→ INSTRUCTIONS FOR THE TASK:
In the interview below, list the bands given in parentheses after the producer's name.

→ EXTRACT:
Tame Impala - interview

Tame Impala - interview

Kevin Parker is a perfectionist. But often perfection needs a guiding hand. After recording every note on his band Tame Impala's debut album Innerspeaker, Parker sought the help of super producer David Fridman (Flaming Lips. Mercury Rev, MGMT) to open the record up and let it speak.

At such an early stage in their career Tame Impala have covered territory bands could only dream of. In the midst of their Innerspeaker Australian album launch tour, we talk to Parker about creativity, gearing up to tour with one of his favourite bands for the second time, and learning to back themselves as artists.


The last time we spoke to you, you'd just played the Laneway festivals - with great success. Since then you've gone on to record your debut album and tour the world. Tell me a bit about how things have changed for you personally in the last year.

Personally I think I've become a whole lot more comfortable with myself as a musician and a songwriter I guess. We've all got a lot more comfortable with ourselves; I think back when we started touring we were really unsure as to how good we were. We'd always listen to other peoples opinions of us, and take them [on board]. Now we're really quite convinced that there is no right way to do it - we're just doing what we want to do. Now we're a lot more immune to other peoples opinions.

→ PROVIDED INFORMATION:
Computed values

formula  symmetry  system  theory  remark  result
amorphous Si3N4 film surface with NH2 and NH site densities of 4.3 and 4.3 nm⁻², respectively  -  reaction [C2H3O2]* + Hf(MeCp)2Me(OMe) → Me* + [C2H3O2]Hf(MeCp)2(OMe) (Hf(MeCp)2Me(OMe) = methoxo(methyl)bis(methylcyclopentadienyl)hafnium) at a full inhibitor layer of acetic acid (bound by AcOH + NH2* → C2H3O2* + NH3; 4.3 per nm²), cell footprint 1.16 nm²  rev-vdW-DF2//r²SCAN+rVV10  not checked against measurements; its edge-sharing tetrahedra may be unusually reactive; one patch of a glass that a learned potential made; the separated products may be too high; the slab has a lower form  ΔE_rxn (separated reactants → separated products) -0.52 eV
the bcc Mo(001) / 15.1 O atoms per nm² / bcc Mo(001) junction  -  listed from the bottom up, close-packed rows parallel  PBEsol + Landauer transport  the same calculation in r2SCAN missed its lab check on sharp joins of pure metals; an idealized interface; a lower structure may exist  Sharvin-corrected specific resistance 2.14 fΩ m²; average electron reflection coefficient 73.2 %; G/A (Landauer) 0.3419 ×10¹⁵ S/m²
CH3CCH adsorbed on Al/Sc-terminated Al3Sc(111)  -  -  rev-vdW-DF2  this method missed its lab check on binding energies  harmonic Gibbs free energy of adsorption at 10 Pa and 200 °C -0.94 eV; harmonic Gibbs free energy of adsorption at 10 Pa and 300 °C -0.68 eV; harmonic Gibbs free energy of adsorption at 10 Pa and 400 °C -0.43 eV
prereaction complex for gas-phase formation of Ti(HCOO)Br3 and HBr from TiBr4 and HCOOH by protonolysis  -  in the singlet electronic state  ωB97M-V//ωB97X-D3(BJ)  not checked against measurements  enthalpy at 298 K with respect to the infinitely separated reactants -33.9 kJ/mol
NH3(a) → NH2(a) + H(a) on HfN(100)-Hf/N  -  -  r²SCAN+rVV10//rev-vdW-DF2  the same calculation in rev-vdW-DF2 missed its lab check; the program warned about an electronic state  activation barrier relative to the adsorbed reactant 0.99 eV; transition-state energy referenced to the vapor-phase reactant -0.18 eV
amorphous phase of In-Ga-Zn-O with 1:1:2 cation stoichiometry  -  Zn atom (neighbours O at 1.96, 1.98, 1.99 and 2.07 Å; nearest metal In at 2.98 Å; 2.23 Å from the defect) at an O vacancy (charge +1; the missing O was bonded to 1 Ga and 3 Zn; nearest metals Ga at 1.8 Å, Zn at 2.1 Å, Zn at 2.2 Å, Zn at 2.2 Å and In at 2.9 Å)  LAK on r²SCAN geometries  a learned potential made the glass; it may ionize in a larger cell; this form is never the stable one in HSE06  site-projected s spin magnetisation (PAW sphere) 0.003 electrons; p-electron spin moment of the atom within its PAW sphere 0.003 electrons; d-orbital spin population in the atom's PAW sphere 0.008 electrons
alpha-GeTe  R3m  interstitial Pt  r²SCAN+rVV10  -  closest platinum–germanium distance, charge state 0 2.46 Å
F-covered Ti(0001) (7.6 F atoms per nm² on the terrace)  -  etch step *TiF + *F → TiF2(g) (the Ti is an adatom, and takes F from the terrace), simulation cell with a 1.19 nm² cross-section parallel to the surface  r²SCAN+rVV10  its electronic state is in doubt; r2SCAN+rVV10's magnetism here may be an artefact; the initial surface has a lower form; the open-shell product is less sure  zero-point correction to the reaction energy to the separated products -0.06 eV
amorphous In-Ga-Zn oxide (In:Ga:Zn = 2:1:2)  -  O atom (bonded to 3 In and 1 Ga; 2.82 Å from the defect) at interstitial H (charge -1; as H on metal; nearest metals Zn at 1.8 Å, In at 1.8 Å, Zn at 3.0 Å, Ga at 3.0 Å and In at 3.0 Å)  r2SCAN  such values missed their lab check; a learned potential made the glass; usually not the lowest form at this charge; includes a lasting rearrangement of the glass  ¹⁷O quadrupolar coupling constant C_Q -2.63 MHz; electric field gradient asymmetry parameter 0.61
an O vacancy near the interface of Si4O5N2 on Si(001)  -  0.3 Å into the amorphous Si4O5N2 from interface 1, total charge 0, reaction: Si-Si + H2 → Si-H + H-Si  HISS + transition-state theory with a kT/h prefactor  one path at one site in one model; not checked against measurements  log10 k_f (k_f in s⁻¹, ZPE-corrected) at 125 °C -5.9; log10 k_f (k_f in s⁻¹, ZPE-corrected) at 400 °C 2.0; common logarithm of the zero-point-corrected back-reaction rate in s⁻¹ at 125 °C -18.0; common logarithm of the zero-point-corrected back-reaction rate in s⁻¹ at 400 °C -5.1
amorphous Ga-Zn oxide (Ga:Zn = 5:1)  -  12 Zn atoms, defect-free, quenched sample 2  r2SCAN  such values missed their lab check; a learned potential made the glass  average magnitude of the ⁶⁷Zn quadrupole coupling constant C_Q over all Zn atoms 23.1 MHz; ⟨abs(C_Q)⟩ of ⁶⁷Zn over the 8 sites with 4 Zn–O bonds each 25.3 MHz; ⟨abs(C_Q)⟩ of ⁶⁷Zn over the 4 sites with 5 Zn–O bonds each 18.6 MHz
organosilicate glass (SiCOH) with CH3/Si = 2/3 (Si27C18O45H54 model)  -  reaction Si-CH3 + CH3OH → Si-OCH3 + CH4 of one molecule with one Si-CH3 bond, representative scissile bond of 1.85 Å, attacked Si center bearing 3 O and 1 C, departing C bearing 3 H and 1 Si, angled 111°, 111° and 111° from that bond  PBE0-D3(BJ) on r²SCAN+rVV10 geometries  the same calculation in r2SCAN+rVV10 missed its lab check on reaction energies; the glass is a bond-switching model  reaction energy ΔE (from the isolated molecule and bare glass, byproduct released as gas, negative if favorable) -1.16 eV
wurtzite GaN with Be on 12.5% of the cation sites and Si on 12.5% of the cation sites  -  stress-free, one quasi-random Ga36Be6Si6N48 cell  r²SCAN+rVV10  -  effective coordination of Ga atoms 3.9; d_mean(Ga), bond length 1.933 Å; effective coordination of Si atoms 3.9; d_mean(Si), bond length 1.771 Å; effective coordination of Be atoms 3.8; d_mean(Be), bond length 1.793 Å
gas-phase dissociative ionization e⁻ + SiEtF2 → SiF2 + C2H5⁺ + 2 e⁻  -  -  CCSD(T)//ωB97X-D3(BJ)  not checked against measurements  0 K thermochemical threshold energy 9.69 eV
reaction RuCl2(CO)3(g) + H2(g) → Ru(s) + 3 CO(g) + 2 HCl(g)  -  -  optB88-vdW//rev-vdW-DF2  this method missed its lab check, putting depositions too far uphill  electronic reaction energy ΔE_r 2.29 eV; reaction free energy ΔG(T = 200 °C, p_i = 1 bar for each gas) 0.13 eV; reaction free energy ΔG(T = 300 °C, p_i = 1 bar for each gas) -0.29 eV; reaction free energy ΔG(T = 400 °C, p_i = 1 bar for each gas) -0.69 eV
wurtzite AlN  P63mc, #186  lithium at the aluminum position, in the q = -2 charge state  PBEsol  -  nearest-neighbor Li–N distance (3 N atoms) 2.00 Å; Li–N stretching force constant for the 3 nearest N neighbors 2.1 eV/Å²; d(Li–N) for the 4th nearest N atom 2.05 Å; bond-stretching force constant k between Li and its 4th closest N atom 1.4 eV/Å²
H-passivated GaN(000-1)  -  reaction H* → H(g) (desorption of a radical) at a surface N atom, 0.75 ML H coverage, 1.05 nm² surface cell  r²SCAN+rVV10  -  length of the N-H bond before it breaks 1.02 Å
gaseous Te(SiH3)⁺  -  triplet, cation of: (silyl)tellurium  ωB97X-D3(BJ)  -  Hirshfeld charge of the tellurium atom 0.65 e; total charge of the silyl moiety in the Hirshfeld scheme 0.35 e; net Hirshfeld spin population at the Te site 1.88; integrated Hirshfeld spin density on the silyl group 0.12
PSG with a 1:8 P:Si atomic ratio (modeled as Si32P4O74)  -  reaction Si-O + HBr → Si-Br + H-O of one molecule with one Si-O bond, one typical bond, r = 1.61 Å, θ(Si–O–Si) = 158°, nearest neighbors of attacked Si: 4 O, of leaving O: 2 Si  r²SCAN on r²SCAN+rVV10 geometries  not checked against measurements; the glass is a bond-switching model  energy of the pre-reaction complex relative to the gas-phase molecule and the bare glass 0.15 eV
Si(111) with one H bonded to every outermost Si atom  -  etch step (*Si)Ge(OH)3 + HF(g) + H2O(g) → *SiH + GeF(OH)3(g) + H2O(g) (HF breaking the last Ge-Si back bond, with H2O as the proton's relay), simulation cell with a 1.15 nm² cross-section parallel to the surface  r²SCAN+rVV10  this method missed its lab check on barriers  barrier height measured from the adsorbed state 2.26 eV; apparent activation barrier relative to the separated reactants 1.06 eV; reverse barrier height referenced to the adsorbed products 1.90 eV
acidic Si–C hydrolysis (cluster: Si(OH)2F-CH3, model for: low-k SiCOH, etchant: aq. H3O⁺)  -  extra explicit waters: 3, etchant: 1 M, mechanism: associative  ωB97M-V/SMD//B3LYP-D4  this method missed its lab check; probably too high, as the hydronium must stay beside the bond  gas-phase electronic energy term in the Gibbs free energy barrier ΔG‡ at 25 °C 122.2 kJ/mol; implicit solvation contribution to the free energy barrier at 25 °C 4.7 kJ/mol; ZPE correction to the activation free energy at 25 °C 7.0 kJ/mol; thermal enthalpy correction to ΔG‡ (excluding ZPE) at 25 °C -5.7 kJ/mol; contribution of the entropy of activation to ΔG‡ at 25 °C (−TΔS‡) 64.6 kJ/mol
amorphous HfO2 surface with OH at an areal density of 6.7 nm⁻²  -  C atom (bonded to H and 2 C; one of 3 alike) of intact adsorbed pyridine, areal coverage of 0.84 per square nanometer  HSE06 ΔSCF on r²SCAN+rVV10 geometries  its lab check passed, but had no case like this; one small patch, and a learned potential made the glass  C 1s BE (vs. E_vac of the adsorbate-free surface, one-point calibration to experiment) 290.04 eV
clean copper (100) surface  -  ordered monolayer of the thiol C4H10S (R-SH → RS* + ½ H2, R = butyl), 5.26 molecules per square nanometre, with 2 in the computational cell  rev-vdW-DF2  not checked against measurements  work function Φ of the uncoated substrate 4.82 eV
the gas-phase dissociation GeH3I → GeH3 + I  -  -  B2GP-PLYP-D3(BJ)//ωB97X-D3(BJ)  not checked against measurements  bond dissociation energy at 0 K 2.85 eV
alpha-Al2O3  R-3c, #167  osmium at the aluminum position, N↑ − N↓ equivalent to 1 μB at q = -4 and 2 μB at q = -5, higher-lying local minimum at q = -4  DD-r²SCAN  one charge is never the lowest (negative U); the same atoms are lower as another defect; an unsure charge correction  mass-weighted atomic displacement between the relaxed -4 and -5 charge states 4.30 amu^½ Å; largest atom displacement on changing charge state, -4/-5 0.27 Å
gaseous SbS  -  name: antimony monosulfide  B2GP-PLYP-D3(BJ)//ωB97X-D3(BJ)  not checked against measurements  vertical ionization energy 7.56 eV; adiabatic ionisation energy 7.61 eV; EA_vert 1.52 eV; EA_adiab 1.70 eV
amorphous In-Zn oxide (In:Zn = 2:1)  -  O atom (bonded to 2 In and 2 Zn; 3.39 Å from the defect) at an O vacancy (charge 0; the missing O was bonded to 3 In; nearest metals In at 1.4 Å, In at 2.1 Å, In at 2.4 Å, In at 3.3 Å and In at 3.3 Å)  LAK on r²SCAN geometries  such values missed their lab check; a learned potential made the glass  ¹⁷O quadrupolar coupling constant C_Q 2.37 MHz
adsorbed AlH3 on Al/Rh-terminated RhAl(110)  -  -  rev-vdW-DF2  this method missed its lab check on binding energies  harmonic Gibbs free energy of adsorption at 10 Pa and 200 °C -2.10 eV; harmonic Gibbs free energy of adsorption at 10 Pa and 300 °C -1.88 eV; harmonic Gibbs free energy of adsorption at 10 Pa and 400 °C -1.66 eV
OH-containing amorphous SiO2 (OH/Si molar ratio 1/6, cell composition Si36O75H6)  -  one NH3 molecule, lowest-energy solute site in one amorphous cell, centred 2.4 Å from the nearest atom of the solute-free host, minimum solute–host separation r(N–H) = 1.62 Å  r²SCAN+rVV10  not checked against measurements; the glass is a bond-switching model  ΔE_sol (free gas → dissolved state, negative if exothermic) -0.87 eV; zero-point vibrational energy (ZPVE) correction to the solution energy 0.11 eV
low-density a-InGaZnO4 model with ρ = 5.24 g·cm⁻³  -  O atom (bonded to 2 In, 1 Ga and 1 Zn; 2.76 Å from the defect) at an O vacancy (charge +2; the missing O was bonded to 1 In, 1 Ga and 2 Zn; nearest metals In at 2.3 Å, Zn at 2.4 Å, Zn at 2.5 Å, Ga at 2.8 Å and Zn at 3.4 Å)  LAK on r²SCAN geometries  such values missed their lab check; a learned potential made the glass  ¹⁷O quadrupolar coupling constant C_Q -2.77 MHz
SiO2  P3121, #152  low-quartz structure, tension ∥ [2-1-10], all other σ_ij = 0  PBEsol  the same calculation in r2SCAN missed its lab check; in r2SCAN an instability sets in before the peak; the crystal gives way abruptly  ideal tensile strength (first maximum of the true stress) 45.2 GPa
N(CH3)2 overlayer on CsCl-structured RuSi(110) with both Ru and Si exposed  -  0.97 nm² of surface per periodic cell  r²SCAN+rVV10//rev-vdW-DF2  not checked against measurements; the surface itself rearranges  average formation energy per adsorbate at a coverage of 6.2 nm⁻², relative to gas-phase CH4, NH3 and H2 2.35 eV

→ OUTPUT FOR THIS TASK:
Flaming Lips, Mercury Rev, MGMT